- **Problem to work on**: Of all the lines in the records below, copy only those that contain the string "learned".

- **Collected data entries**:
{"formula": "orthorhombic Hf3ZrNi4", "sg": "#44", "xc": "r²SCAN", "average energy of a set of vacancies [eV]": 2.24}
{"formula": "Ti6Ru7Be", "sg": "R-3", "xc": "r²SCAN", "average energy of a set of vacancies [eV]": 3.04}
{"formula": "orthorhombic Nb3Ni2Si", "sg": "#74", "xc": "r²SCAN", "average energy of a set of vacancies [eV]": 2.09}
{"formula": "rhombohedral Nb6Tc7Al", "sg": "#148", "xc": "r²SCAN", "average energy of a set of vacancies [eV]": 2.65}
{"formula": "MoCrAl3Si", "sg": "P2/c", "xc": "r²SCAN", "average energy of a set of vacancies [eV]": 2.03}
{"formula": "monoclinic HfZr3Fe6Al2", "sg": "#8", "xc": "r²SCAN", "average energy of a set of vacancies [eV]": 2.41}
{"formula": "Y2Hf3Ge4", "sg": "Pnma", "xc": "r²SCAN", "average energy of a set of vacancies [eV]": 2.09}
{"formula": "rhombohedral Ti4Mn2CoSn", "sg": "#166", "xc": "r²SCAN", "average energy of a set of vacancies [eV]": 0.92}
{"formula": "orthorhombic Y2AlSi", "sg": "#38", "xc": "r²SCAN", "average energy of a set of vacancies [eV]": 2.28}
{"formula": "orthorhombic CoPd2", "sg": "#71", "xc": "r²SCAN", "average energy of a set of vacancies [eV]": 1.31}
{"formula": "B2 RhAl", "xc": "r²SCAN", "average energy of a set of vacancies [eV]": 0.92}
{"formula": "orthorhombic CaCuGa", "sg": "#62", "xc": "r²SCAN", "average energy of a set of vacancies [eV]": 1.25}
{"formula": "AuBe5-type ZrNi5", "sg": "#216", "xc": "r²SCAN", "average energy of a set of vacancies [eV]": 1.98}
{"formula": "trigonal Fe2Co3Ga", "sg": "#164", "xc": "r²SCAN", "average energy of a set of vacancies [eV]": 1.43}
{"formula": "ScHf4TaSi4", "sg": "P4/mnc", "xc": "r²SCAN", "average energy of a set of vacancies [eV]": 2.94}
{"formula": "Sc2Nb3Si4", "sg": "P21/c", "xc": "r²SCAN", "average energy of a set of vacancies [eV]": 2.81}
{"formula": "monoclinic VMoAl3Si", "sg": "#5", "xc": "r²SCAN", "average energy of a set of vacancies [eV]": 2.49}
{"formula": "Zr3Nb2MnGe3", "sg": "Immm", "xc": "r²SCAN", "average energy of a set of vacancies [eV]": 2.49}
{"formula": "fluorite-type AuIn2", "xc": "r²SCAN", "average energy of a set of vacancies [eV]": 0.74}
{"formula": "ZrGe2", "sg": "Fddd", "xc": "r²SCAN", "average energy of a set of vacancies [eV]": 2.13}
{"formula": "TmLu3Al8", "sg": "P3m1", "xc": "r²SCAN", "average energy of a set of vacancies [eV]": 1.79}
{"formula": "rhombohedral Ti2Mo4CoAl", "sg": "#166", "xc": "r²SCAN", "average energy of a set of vacancies [eV]": 2.36}
{"formula": "tetragonal Zr6GeSi", "sg": "#81", "xc": "r²SCAN", "average energy of a set of vacancies [eV]": 2.43}
{"formula": "rhombohedral Fe3Co4Al", "sg": "#166", "xc": "r²SCAN", "average energy of a set of vacancies [eV]": 1.90}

{"compound": "Co5Pd4Ni", "space_group": "P3m1", "method": "OFR2", "remark": "doubtful: it includes the strain energy of another functional's geometry", "formation energy [eV/atom]": 0.09}
{"compound": "V2TiSi2C5", "space_group": "P3m1", "method": "r2SCAN meta-GGA", "formation energy [eV/atom]": -0.11}
{"compound": "MgMnRu2", "space_group": "R-3m", "method": "HSE06 hybrid DFT", "remark": "doubtful", "formation energy [eV/atom]": 0.12}
{"compound": "Ta4SnC2Se", "space_group": "P-6m2", "method": "r2SCAN meta-GGA", "formation energy [eV/atom]": -0.52}
{"compound": "TeBiCl", "space_group": "P3m1", "method": "RPA@r²SCAN", "formation energy [eV/atom]": -0.63, "experimental value": "TeBiCl (P63mc): formation enthalpy = -165.2 kJ/mol (298 K, from decomposition vapour pressure data)"}
{"compound": "Ni2Cu7Sn3", "space_group": "P3m1", "method": "vdW-DF-cx", "remark": "doubtful: it includes the strain energy of another functional's geometry", "formation energy [eV/atom]": -0.04}
{"compound": "Sc4FePd", "space_group": "P4/mmm", "method": "WC", "remark": "doubtful: it includes the strain energy of another functional's geometry", "formation energy [eV/atom]": -0.34}
{"compound": "RaPb2P2", "space_group": "P-3m1", "method": "PET-MAD-S 1.6 (machine-learned potential)", "formation energy [eV/atom]": -0.33}
{"compound": "Ti2SnP", "space_group": "P63/mmc", "method": "DFT (PBEsol)", "formation energy [eV/atom]": -0.87}
{"compound": "Zn5Te2SSe2", "space_group": "P1", "system": "P1 order with 50% unlike pairs", "method": "HSE06 hybrid DFT", "formation energy [eV/atom]": -0.77}
{"compound": "Hf4GaGeC2", "space_group": "P-6m2", "method": "HSE06 hybrid DFT", "formation energy [eV/atom]": -0.88}
{"compound": "YPd2Al3", "space_group": "P6/mmm", "method": "HSE06 hybrid DFT", "formation energy [eV/atom]": -1.00}
{"compound": "LaDyNi4Ga2", "space_group": "P-6m2", "method": "r2SCAN meta-GGA", "formation energy [eV/atom]": -0.44}
{"compound": "Bi6In2N", "space_group": "Fm-3m", "method": "AM05", "remark": "doubtful: it includes the strain energy of another functional's geometry", "formation energy [eV/atom]": 0.33}
{"compound": "Ti3Hf3C4", "space_group": "P3m1", "method": "optPBE-vdW", "formation energy [eV/atom]": -0.78}
{"compound": "zinc-blende ZnPo", "method": "optB88-vdW", "formation energy [eV/atom]": -0.26}
{"compound": "Mg3HgAu2", "space_group": "P4/mmm", "method": "LAK", "remark": "doubtful: it includes the strain energy of another functional's geometry", "formation energy [eV/atom]": -0.31}
{"compound": "Cd2ZnSe2Te", "space_group": "P3m1", "method": "DFT-LDA", "formation energy [eV/atom]": -0.49}
{"compound": "ZrVSi2O7", "space_group": "C2", "system": "magnetic ordering: ferromagnetic", "method": "optB88-vdW", "remark": "doubtful: it includes the strain energy of another functional's geometry", "formation energy [eV/atom]": -2.94}
{"compound": "Zn3PbHg2S6", "space_group": "P1", "method": "DFT (PBEsol)", "formation energy [eV/atom]": -0.50}
{"compound": "VFeCu4", "space_group": "Cmmm", "method": "r2SCAN meta-GGA", "remark": "doubtful", "formation energy [eV/atom]": 0.07}
{"compound": "Ti3MoN4", "space_group": "R-3m", "method": "DFT-LDA", "remark": "doubtful: it includes the strain energy of another functional's geometry", "formation energy [eV/atom]": -2.03}
{"compound": "SrN6", "space_group": "Fddd", "method": "PET-OMat-S (machine-learned potential)", "formation energy [eV/atom]": -0.29, "experimental value": "formation enthalpy = 8.8 kJ/mol (298 K)"}
{"compound": "RePd5", "space_group": "Cmmm", "method": "RPA@r²SCAN", "formation energy [eV/atom]": 0.08}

According to r2SCAN+D3(BJ), the magnesium cadmium beryllium selenide MgCdBe2Se4 [P3m1] has an atomic volume of 21.7 A^3/atom. At the DFT-PBEsol level, the tantalum platinum silicide TaPtSi [F-43m] shows a min. optical phonon freq. at Γ (imag. as negative) of 170.1 cm^-1. According to GW (G0W0@PBEsol), Ag2PbSiO4 [I-4] (at a pressure of 16 GPa) has a theoretical minimum direct band gap of 2.082 eV. According to DFT-PBEsol, the scandium indium gallium oxide Sc2InGaO6 [R3] (-0.75% strain applied along the [11-20] axis) has an atomic volume of 11.4 A^3/atom.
Calculated properties

DFT (LDA) run on perovskite-phase LaLuO3, film orientation: (001), biaxial strain: -1%, space group: P21/m, axes: pseudocubic with a ≤ b, single domain, fixed strain, 0 K (remark: not checked against measurements) finished: permittivity between fields of ±1 MV/cm (normal to the film) = 28.8, polarization induced by 1 MV/cm (normal to the film) = 2.46 μC/cm², energy density stored at 1 MV/cm (normal to the film) = 1.24 J/cm³
r2SCAN+rVV10 with PBEsol's Born charges and ε∞ run on Ta/N co-doped SrTiO3 perovskite (1 Ta replacing Ti and 1 N replacing O per 8 f.u.), lowest-energy configuration found, zero stress, space group P1, pseudocubic axes a ≤ b ≤ c, single-domain response at 0 K and constant strain (remark: this method missed its lab check; seems to include a switch that may be irreversible; the cell is polar, so this may be a frozen ferroelectric's response; omits the quantum motion that keeps real SrTiO3 non-polar) finished: permittivity between fields of ±1 MV/cm (along a) = 199, polarization induced by 1 MV/cm (along a, in the stiffer sense) = 11.69 μC/cm², energy density stored at 1 MV/cm (along a, in the stiffer sense) = 4.57 J/cm³, polarization induced by 1 MV/cm (along a, in the softer sense) = 23.30 μC/cm², energy density stored at 1 MV/cm (along a, in the softer sense) = 4.09 J/cm³
DFT (LDA) run on anatase TiO2 co-doped with 1 Al and 1 Ta on Ti sites per 16 formula units, lowest arrangement found, stress-free, space group Pmm2, the ideal anatase cell's axes a ≤ b, single domain at 0 K and fixed strain (remark: the same calculation in r2SCAN+rVV10 missed its lab check) finished: permittivity between fields of ±1 MV/cm (along b) = 46.2, polarization induced by 1 MV/cm (along b) = 4.00 μC/cm², energy density stored at 1 MV/cm (along b) = 1.99 J/cm³
DFT (LDA) run on perovskite SrTiO3 with 3 Ba for Sr in 4 formula units, lowest arrangement found, (001) film at +1% biaxial strain, space group Pmm2, pseudocubic axes a ≤ b, single domain at 0 K and fixed strain (remark: the same calculation in r2SCAN+rVV10 missed its lab check; for one orientation of the dopants; the cell is polar, so this may be a frozen ferroelectric's response; omits the quantum motion that keeps real SrTiO3 non-polar) finished: permittivity between fields of ±1 MV/cm (normal to the film) = 150, polarization induced by 1 MV/cm (normal to the film) = 13.22 μC/cm², energy density stored at 1 MV/cm (normal to the film) = 5.48 J/cm³
r2SCAN+rVV10 with PBEsol's Born charges and ε∞ run on rutile-type TiO2 with 2 substitutional Sc on the Ti sublattice and 1 vacancy on the O sublattice per 8-formula-unit cell, epitaxial (110) film at 0% biaxial strain, lowest in energy of the configurations tested, Imm2, referred to ideal rutile axes, a ≤ b, mechanically clamped monodomain at 0 K (remark: this method missed its lab check; for one orientation of the dopants; undoped rutile TiO2 comes out much too soft) finished: permittivity between fields of ±1 MV/cm (normal to the film) = 19.1, polarization induced by 1 MV/cm (normal to the film, in the stiffer sense) = 1.57 μC/cm², energy density stored at 1 MV/cm (normal to the film, in the stiffer sense) = 0.78 J/cm³
DFT (LDA) run on rock-salt MgO with 2 Ca for Mg in 16 formula units, one quasi-random cell, stress-free, space group Fmmm, pseudocubic axes a ≤ b ≤ c, single domain at 0 K and fixed strain (remark: not checked against measurements; r2SCAN+rVV10 misses the rise in permittivity seen in real (Be,Mg)O films) finished: permittivity between fields of ±1 MV/cm (along c) = 11.4, polarization induced by 1 MV/cm (along c) = 0.92 μC/cm², energy density stored at 1 MV/cm (along c) = 0.46 J/cm³
DFT (LDA) run on superlattice built from repeated rutile TiO2/ZrO2 (100) bilayers, 1 and 3 cation planes in turn, stress-free, space group P2, the ideal rutile cell's axes, single domain at 0 K and fixed strain (remark: the same calculation in r2SCAN+rVV10 missed its lab check; the cell is polar, so this may be a frozen ferroelectric's response; undoped rutile TiO2 comes out much too soft) finished: permittivity between fields of ±1 MV/cm (normal to the layers) = 36.7, polarization induced by 1 MV/cm (normal to the layers) = 3.16 μC/cm², energy density stored at 1 MV/cm (normal to the layers) = 1.58 J/cm³
r2SCAN+rVV10 with PBEsol's Born charges and ε∞ run on rutile-type TiO2 with 2 substitutional Y on the Ti sublattice and 1 vacancy on the O sublattice per 8-formula-unit cell, fully strained single-domain (101) epilayer on IrO2, lowest-energy configuration sampled, SG P1, axes as in ideal rutile, at 0 K and constant strain (remark: this method missed its lab check; the rutile cell is partly reconstructed; the cell is polar, so this may be a frozen ferroelectric's response; undoped rutile TiO2 comes out much too soft) finished: permittivity between fields of ±1 MV/cm (normal to the film) = 45.7, polarization induced by 1 MV/cm (normal to the film, in the stiffer sense) = 3.90 μC/cm², energy density stored at 1 MV/cm (normal to the film, in the stiffer sense) = 1.94 J/cm³
DFT-PBEsol run on anatase TiO2/HfO2 (100) superlattice, 1 and 1 cation planes in turn, stress-free, space group P21/m, the ideal anatase cell's axes, single domain at 0 K and fixed strain (remark: the same calculation in r2SCAN+rVV10 missed its lab check) finished: permittivity between fields of ±1 MV/cm (normal to the layers) = 22.4, polarization induced by 1 MV/cm (normal to the layers) = 1.90 μC/cm², energy density stored at 1 MV/cm (normal to the layers) = 0.95 J/cm³
r2SCAN+rVV10 with PBEsol's Born charges and ε∞ run on rutile TiO2 codoped with 1 Y_Ti and 1 F_O per 16 f.u., most stable configuration found, fully relaxed cell, monoclinic Cm, parent rutile axes with a ≤ b, monodomain, constant strain, T = 0 K (remark: this method missed its lab check; the rutile cell can't hold a distortion that may lower it; functionals disagree on how polar it is; seems to include a switch that may be irreversible; the cell is polar, so this may be a frozen ferroelectric's response; undoped rutile TiO2 comes out much too soft) finished: permittivity between fields of ±1 MV/cm (along b) = 240, polarization induced by 1 MV/cm (along b, in the stiffer sense) = 16.32 μC/cm², energy density stored at 1 MV/cm (along b, in the stiffer sense) = 6.43 J/cm³, polarization induced by 1 MV/cm (along b, in the softer sense) = 26.07 μC/cm², energy density stored at 1 MV/cm (along b, in the softer sense) = 7.67 J/cm³
DFT (LDA) run on perovskite CaHfO3, (001) film at +1% biaxial strain, space group P21/m, pseudocubic axes a ≤ b, single domain at 0 K and fixed strain (remark: not checked against measurements) finished: permittivity between fields of ±1 MV/cm (normal to the film) = 22.9, polarization induced by 1 MV/cm (normal to the film) = 1.94 μC/cm², energy density stored at 1 MV/cm (normal to the film) = 0.97 J/cm³
DFT-PBEsol run on rutile TiO2 codoped with 1 Al_Ti and 1 F_O per 8 f.u., lowest-energy configuration found, (110) film under 0% biaxial strain, space group Cm, ideal rutile axes with a ≤ b, single domain at 0 K and constant strain (remark: the same calculation in r2SCAN+rVV10 missed its lab check; the field probably drives it into or near another form; the cell is polar, so this may be a frozen ferroelectric's response; undoped rutile TiO2 comes out much too soft) finished: permittivity between fields of ±1 MV/cm (normal to the film) = 148, polarization induced by 1 MV/cm (normal to the film, in the stiffer sense) = 6.47 μC/cm², energy density stored at 1 MV/cm (normal to the film, in the stiffer sense) = 3.06 J/cm³
DFT (LDA) run on periodic (111) heterostructure of alternating SrTiO3 and SrSnO3 perovskite layers, cation planes per layer: 3/1, cell: stress-free, space group: C2/m, axes: pseudocubic a ≤ b ≤ c, T: 0 K, single domain, constant strain (remark: the same calculation in r2SCAN+rVV10 missed its lab check; its symmetry isn't settled; omits the quantum motion that keeps real SrTiO3 non-polar) finished: permittivity between fields of ±1 MV/cm (normal to the layers) = 49.4, polarization induced by 1 MV/cm (normal to the layers) = 4.29 μC/cm², energy density stored at 1 MV/cm (normal to the layers) = 2.13 J/cm³
DFT (LDA) run on Lu-doped, O-deficient anatase TiO2 (2 Lu_Ti + 1 V_O in 8 f.u.), most stable configuration found, cell and ions fully relaxed, P1 symmetry, ideal anatase axes (a ≤ b), single-domain response at fixed strain, T = 0 K (remark: the same calculation in r2SCAN+rVV10 missed its lab check; the anatase cell is probably only metastable; the anatase cell is partly reconstructed) finished: permittivity between fields of ±1 MV/cm (along b) = 20.7, polarization induced by 1 MV/cm (along b, in the stiffer sense) = 1.74 μC/cm², energy density stored at 1 MV/cm (along b, in the stiffer sense) = 0.86 J/cm³, polarization induced by 1 MV/cm (along b, in the softer sense) = 1.76 μC/cm², energy density stored at 1 MV/cm (along b, in the softer sense) = 0.88 J/cm³
r2SCAN+rVV10 with PBEsol's Born charges and ε∞ run on rock-salt MgO with 4 Ba for Mg in 16 formula units, one quasi-random cell, stress-free, space group P1, pseudocubic axes a ≤ b ≤ c, single domain at 0 K and fixed strain (remark: not checked against measurements; the rock-salt cell is probably only metastable; the rock-salt cell is partly reconstructed; r2SCAN+rVV10 misses the rise in permittivity seen in real (Be,Mg)O films) finished: permittivity between fields of ±1 MV/cm (along a) = 17.3, polarization induced by 1 MV/cm (along a, in the stiffer sense) = 1.40 μC/cm², energy density stored at 1 MV/cm (along a, in the stiffer sense) = 0.70 J/cm³, polarization induced by 1 MV/cm (along a, in the softer sense) = 1.48 μC/cm², energy density stored at 1 MV/cm (along a, in the softer sense) = 0.75 J/cm³
r2SCAN+rVV10 with PBEsol's Born charges and ε∞ run on rutile TiO2, (001) film strained 50% of the way to the lattice of RuO2, space group P42/mnm, the ideal rutile cell's axes a ≤ b, single domain at 0 K and fixed strain (remark: this method missed its lab check; undoped rutile TiO2 comes out much too soft) finished: permittivity between fields of ±1 MV/cm (normal to the film) = 251, polarization induced by 1 MV/cm (normal to the film) = 22.14 μC/cm², energy density stored at 1 MV/cm (normal to the film) = 10.10 J/cm³
r2SCAN+rVV10 with PBEsol's Born charges and ε∞ run on RP-structured Ca2TiO4, film orientation: (001), biaxial strain: +2%, SG: P42/ncm, axes: ideal RP cell, a ≤ b, T: 0 K, single domain, constant strain (remark: this method missed its lab check) finished: permittivity between fields of ±1 MV/cm (normal to the film) = 17.8, polarization induced by 1 MV/cm (normal to the film) = 1.48 μC/cm², energy density stored at 1 MV/cm (normal to the film) = 0.74 J/cm³
DFT (LDA) run on perovskite-phase SrTiO3, (110) film at +3% biaxial strain, space group Cc, pseudocubic axes a ≤ b, single domain at 0 K and fixed strain (remark: the same calculation in r2SCAN+rVV10 missed its lab check; seems to include a switch that may be irreversible; the cell is polar, so this may be a frozen ferroelectric's response; omits the quantum motion that keeps real SrTiO3 non-polar) finished: permittivity between fields of ±1 MV/cm (normal to the film) = 221, polarization induced by 1 MV/cm (normal to the film) = 19.44 μC/cm², energy density stored at 1 MV/cm (normal to the film) = 3.58 J/cm³
DFT (LDA) run on anatase TiO2 co-doped with 1 La and 1 Ta on Ti sites per 8 formula units, most stable configuration found, cell and ions fully relaxed, P1 symmetry, ideal anatase axes (a ≤ b), single-domain response at fixed strain, T = 0 K (remark: the same calculation in r2SCAN+rVV10 missed its lab check; the cell is polar, so this may be a frozen ferroelectric's response) finished: permittivity between fields of ±1 MV/cm (along a) = 40.8, polarization induced by 1 MV/cm (along a, in the stiffer sense) = 3.41 μC/cm², energy density stored at 1 MV/cm (along a, in the stiffer sense) = 1.68 J/cm³, polarization induced by 1 MV/cm (along a, in the softer sense) = 3.63 μC/cm², energy density stored at 1 MV/cm (along a, in the softer sense) = 1.83 J/cm³
DFT-PBEsol run on rutile-type TiO2 with 2 substitutional Bi on the Ti sublattice and 1 vacancy on the O sublattice per 8-formula-unit cell, most stable configuration found, fully relaxed cell, monoclinic Cm, parent rutile axes with a ≤ b, monodomain, constant strain, T = 0 K (remark: the same calculation in r2SCAN+rVV10 missed its lab check; the cell is polar, so this may be a frozen ferroelectric's response; undoped rutile TiO2 comes out much too soft) finished: permittivity between fields of ±1 MV/cm (along c) = 39.4, polarization induced by 1 MV/cm (along c, in the stiffer sense) = 3.38 μC/cm², energy density stored at 1 MV/cm (along c, in the stiffer sense) = 1.68 J/cm³, polarization induced by 1 MV/cm (along c, in the softer sense) = 3.43 μC/cm², energy density stored at 1 MV/cm (along c, in the softer sense) = 1.72 J/cm³
r2SCAN+rVV10 with PBEsol's Born charges and ε∞ run on RP-structured Sr5Ti4O13, (001) film at +3% biaxial strain, space group Cmc21, the ideal Ruddlesden-Popper cell's axes a ≤ b, single domain at 0 K and fixed strain (remark: this method missed its lab check; the cell is polar, so this may be a frozen ferroelectric's response) finished: permittivity between fields of ±1 MV/cm (normal to the film) = 29.9, polarization induced by 1 MV/cm (normal to the film) = 2.56 μC/cm², energy density stored at 1 MV/cm (normal to the film) = 1.28 J/cm³
r2SCAN+rVV10 with PBEsol's Born charges and ε∞ run on Sr2TiO4 in the Ruddlesden-Popper structure with 1 substitutional Ba on the Sr sublattice per 4-formula-unit cell, stress-free, space group P4mm, the ideal Ruddlesden-Popper cell's axes a ≤ b, single domain at 0 K and fixed strain (remark: this method missed its lab check) finished: permittivity between fields of ±1 MV/cm (along b) = 79.1, polarization induced by 1 MV/cm (along b) = 6.92 μC/cm², energy density stored at 1 MV/cm (along b) = 3.30 J/cm³
DFT-PBEsol run on Zr-doped rutile TiO2 (1 Zr replacing Ti in 8 formula units), (001)-oriented film under -2% biaxial strain, space group C2/m, axes of the ideal rutile cell with a ≤ b, single domain, 0 K, constant strain (remark: the same calculation in r2SCAN+rVV10 missed its lab check; functionals disagree on whether it's polar; undoped rutile TiO2 comes out much too soft) finished: permittivity between fields of ±1 MV/cm (normal to the film) = 269, polarization induced by 1 MV/cm (normal to the film) = 23.71 μC/cm², energy density stored at 1 MV/cm (normal to the film) = 9.93 J/cm³
DFT-PBEsol run on perovskite (SrTiO3)_4 cell with Sc occupying 1 and Ta occupying 1 of the Ti positions, lowest-energy configuration found, zero stress, space group P1, pseudocubic axes a ≤ b ≤ c, single-domain response at 0 K and constant strain (remark: the same calculation in r2SCAN+rVV10 missed its lab check; functionals disagree on how polar it is; seems to include a switch that may be irreversible; the cell is polar, so this may be a frozen ferroelectric's response; omits the quantum motion that keeps real SrTiO3 non-polar) finished: permittivity between fields of ±1 MV/cm (along b) = 180, polarization induced by 1 MV/cm (along b, in the stiffer sense) = 5.37 μC/cm², energy density stored at 1 MV/cm (along b, in the stiffer sense) = 2.47 J/cm³, polarization induced by 1 MV/cm (along b, in the softer sense) = 26.36 μC/cm², energy density stored at 1 MV/cm (along b, in the softer sense) = 3.58 J/cm³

- **Written response**:
{"compound": "RaPb2P2", "space_group": "P-3m1", "method": "PET-MAD-S 1.6 (machine-learned potential)", "formation energy [eV/atom]": -0.33}
{"compound": "SrN6", "space_group": "Fddd", "method": "PET-OMat-S (machine-learned potential)", "formation energy [eV/atom]": -0.29, "experimental value": "formation enthalpy = 8.8 kJ/mol (298 K)"}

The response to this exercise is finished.